Work to be completed.
From the guide to importing Feishu spreadsheet data into Lakehouse, list the permissions it says to search for and add on the "Permission Management" page, each with its description.

Selected excerpt.
····················

Importing Data from Feishu

How to Import Feishu Spreadsheet Data into Lakehouse

1. Prerequisites

Feishu app creation: Obtain app credential information

Singdata Lakehouse account information: Log in to the Singdata web console to create script tasks for data import

Target spreadsheet type confirmation: This part is very important! You need to determine the required permissions based on the target spreadsheet type.

2. Feishu App Creation and Configuration

Create a Feishu App

Step 1: Log in to Feishu Open Platform

Visit: https://open.feishu.cn/

Log in with your Feishu account

Click "Enter Developer Console" in the upper right corner

Step 2: Create an App

Click "Create App"

Select "Enterprise Self-built App"

Fill in app information:

App Name: Singdata Data Sync App

App Description: Sync Feishu spreadsheet data to Singdata Lakehouse

App Icon: Upload an app icon (optional)

Step 3: Obtain App Credentials

After creation, on the "Credentials & Basic Info" page in the left menu, record:

App ID: cli_xxxxxxxxxx

App Secret: xxxxxxxxxxxxxxxx

Configure App Permissions

Before configuring permissions, first confirm the file type you need to import, and enable the corresponding permissions based on Feishu documentation requirements. This article uses spreadsheets (sheets) as an example. For details, refer to the Feishu API documentation

Step 1: Request Permission Scope

Enter the "Permission Management" page

Search and add the following permissions:

Spreadsheet-related permissions:

sheets:spreadsheet - View, comment, edit, and manage spreadsheets

sheets:spreadsheet:readonly - View spreadsheets

drive:drive - View cloud document folders

Specific operations:

Step 2: Request Permission Approval

Click "Create Version"

Fill in the version description: Data sync feature launch

Submit for review (if it is an internal enterprise app, it is usually automatically approved)

Step 3: Publish the App

After approval, click "Apply for Online Release"

Select release scope:

Visible to All: Recommended

Specified Departments: Choose as needed

Obtain Spreadsheet Access Permission

Note: For enterprise users, in addition to configuring permissions in the app development settings, you also need to grant app access permissions within the document.

  1. Open the target Feishu spreadsheet

  2. Click the ... in the upper right corner -> Select More -> Add Document App

  3. Configure document app permissions Search for app name: Singdata Data Sync App Set permission: Editable (ensures data can be read)

Record Key Information

App Credentials: The identity and security credentials for the Feishu Open Platform app

  • App ID: cli_xxxxxxxxxx
  • App Secret: xxxxxxxxxxxxxxxx

tenant_access_token: The credential used by self-built apps on the Feishu Open Platform to access tenant resources. Maximum validity period is 2 hours.

····················

Record excerpts.
YMn3O5 (space group R3m) by DFT-HSE06 -> theoretical band gap 1.82 eV
Ca2TiReO6 (space group P21/c) by DFT-HSE06 -> theoretical band gap 1.40 eV
hexagonal rubidium hexafluorogermanate (space group P63mc) by DD-RSH-CAM with spin-orbit coupling -> theoretical band gap 13.51 eV
AgCuF4 (space group P21) by DFT-HSE06 -> theoretical band gap 2.59 eV
Ba3MnIr3O14 (space group Cm) by DFT-r2SCAN -> theoretical band gap 0.00 eV
Li2FeP4O12 (space group Pc) by DFT-HSE06 -> theoretical band gap 4.56 eV
ordered Sn0.7Ge0.3 (space group C2/m) by DFT-r2SCAN -> theoretical band gap 0.00 eV
Cs4WS5 (space group P21) by DFT-HSE06 -> theoretical band gap 1.41 eV
L21 Fe2TiGe by DFT-r2SCAN -> theoretical band gap 0.51 eV
Ag2CuO(SeO3) (space group P21/m) by r2SCAN+rVV10 -> theoretical band gap 1.02 eV
FeRhAl2 (space group P4/mmm) by DFT-PBEsol -> theoretical band gap 0.00 eV
Cu2ZnSnO4 (space group Cmcm) by r2SCAN+rVV10 -> theoretical band gap 0.00 eV
CsSc3In3(NO2)F20 (space group P-1) by DFT-HSE06 -> theoretical band gap 5.47 eV
Cu2CoSe3 (space group P-3m1) by r2SCAN+rVV10 -> theoretical band gap 0.00 eV
Cs2RuH8 (space group C2/c) by DFT-HSE06 -> theoretical band gap 4.25 eV
MgMn7H6 (space group Fm-3m) by DFT-r2SCAN -> theoretical band gap 0.00 eV
Ba2MgIrO6 (space group Fm-3m) by DFT-HSE06 -> theoretical band gap 1.66 eV
Sc2Br3 (space group C2/m) by DFT-HSE06 -> theoretical band gap 1.09 eV
AlAsO4 (space group C2221) by DFT-HSE06 -> theoretical band gap 6.28 eV
Nb2OTe2 (space group C2/m) by r2SCAN+rVV10 -> theoretical band gap 0.00 eV
SrZnNiO3 (space group Pmmn) by r2SCAN+U -> theoretical band gap 2.55 eV
NbCr2P2 (space group P-3) by DFT-r2SCAN -> theoretical band gap 0.00 eV
HfGeTe3 (space group Pnma) by DFT-HSE06 -> theoretical band gap 0.56 eV
Sr2ZrSe4 (space group Pbcn) by DFT-r2SCAN -> theoretical band gap 1.29 eV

First-principles data

tetragonal TiNbSb (P4/nmm)
functional: HSEsol+SOC
density of states within about 0.2 eV of the Fermi level: 0.340 states/eV per atom
energy relative to the I4mm structure: 20.26 meV/atom

orthorhombic TaNbPd4 (Cmmm), +2% biaxial strain parallel to (001), zero out-of-plane strain
functional: HSEsol
density of states within about 0.2 eV of the Fermi level: 0.353 states/eV per atom
energy relative to the unstrained cell: 20.43 meV/atom
mean in-plane stress, positive in tension: 10.06 GPa

SrNiCoSn2 (P4/nmm), +0.5% biaxial strain in the (001) plane
functional: TM
density of states within about 0.2 eV of the Fermi level: 0.876 states/eV per atom

trigonal Hg2PbS3 (P-3m1)
functional: hybrid DFT (HSE06)
density of states within about 0.2 eV of the Fermi level: 0.064 states/eV per atom

cubic MgLa3Ru (Pm-3m), +1% biaxial strain parallel to (001), zero out-of-plane strain
functional: MS1
density of states within about 0.2 eV of the Fermi level: 0.920 states/eV per atom
energy relative to the unstrained cell: 1.820 meV/atom
mean in-plane stress, positive in tension: 0.968 GPa

orthorhombic Sr2IrRhZn4 (Amm2), +1.12% shear deformation between [001] and [100]
functional: HISS
density of states within about 0.2 eV of the Fermi level: 0.416 states/eV per atom
energy relative to the unstrained cell: 0.120 meV/atom
shear stress: 0.157 GPa

A15 V3Ge
functional: BLYP
density of states within about 0.2 eV of the Fermi level: 1.604 states/eV per atom

MgSc3Pt2 (P4/mmm), on the lattice of MgSc3Ni2
functional: TM
density of states within about 0.2 eV of the Fermi level: 0.835 states/eV per atom

tetragonal MnCo2Mg3 (P4/mmm)
functional: DFT (r2SCAN)
density of states within about 0.2 eV of the Fermi level: 0.384 states/eV per atom
spin polarisation near the Fermi level: -15.28 %
shear modulus (Hill average): 39.07 GPa
Young's modulus (Hill average): 97.92 GPa
elastic constant C11: 92.25 GPa
elastic constant C12: 69.92 GPa

D03-ordered triiron aluminide, (111) plane strained biaxially by +1%
functional: DFT (r2SCAN)
density of states within about 0.2 eV of the Fermi level: 0.889 states/eV per atom
mean Fermi velocity: 3.087 10⁵ m/s
spin polarisation near the Fermi level: -62.53 %
largest spin moment on one atom: 2.681 μB
lab value: unstrained Fe3Al (DO3, Fm-3m): ordered moment 2.18 μB (for Fe, 300 K, Fe_II site, spin moment, corrected to perfect atomic order)

monoclinic Pd8Al (C2/m), in the Au8Al lattice
functional: WC
remark: doubtful
density of states within about 0.2 eV of the Fermi level: 1.308 states/eV per atom

rhombohedral Ta3WB3 (R3m), at 6 GPa
functional: DFT (r2SCAN)
density of states within about 0.2 eV of the Fermi level: 0.386 states/eV per atom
K2MoO4 (dipotassium molybdate) (space group C2/m); hybrid DFT (HSE06); atomic volume: 19 A^3/atom; vs expt.: volume 18.21 Å³/atom (diffraction)
Na2ZnGeO4 (space group Pc); r2SCAN+rVV10; atomic volume: 13 A^3/atom; vs expt.: volume 13.26 Å³/atom (diffraction)
Ag2GeMgS4 (space group Pc); r2SCAN+rVV10; atomic volume: 22 A^3/atom
Rb4LaSb3O8 (space group P-3m1), no spin; DFT (r2SCAN); atomic volume: 21 A^3/atom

····················

Worked solution.
- sheets:spreadsheet - View, comment, edit, and manage spreadsheets
- sheets:spreadsheet:readonly - View spreadsheets
- drive:drive - View cloud document folders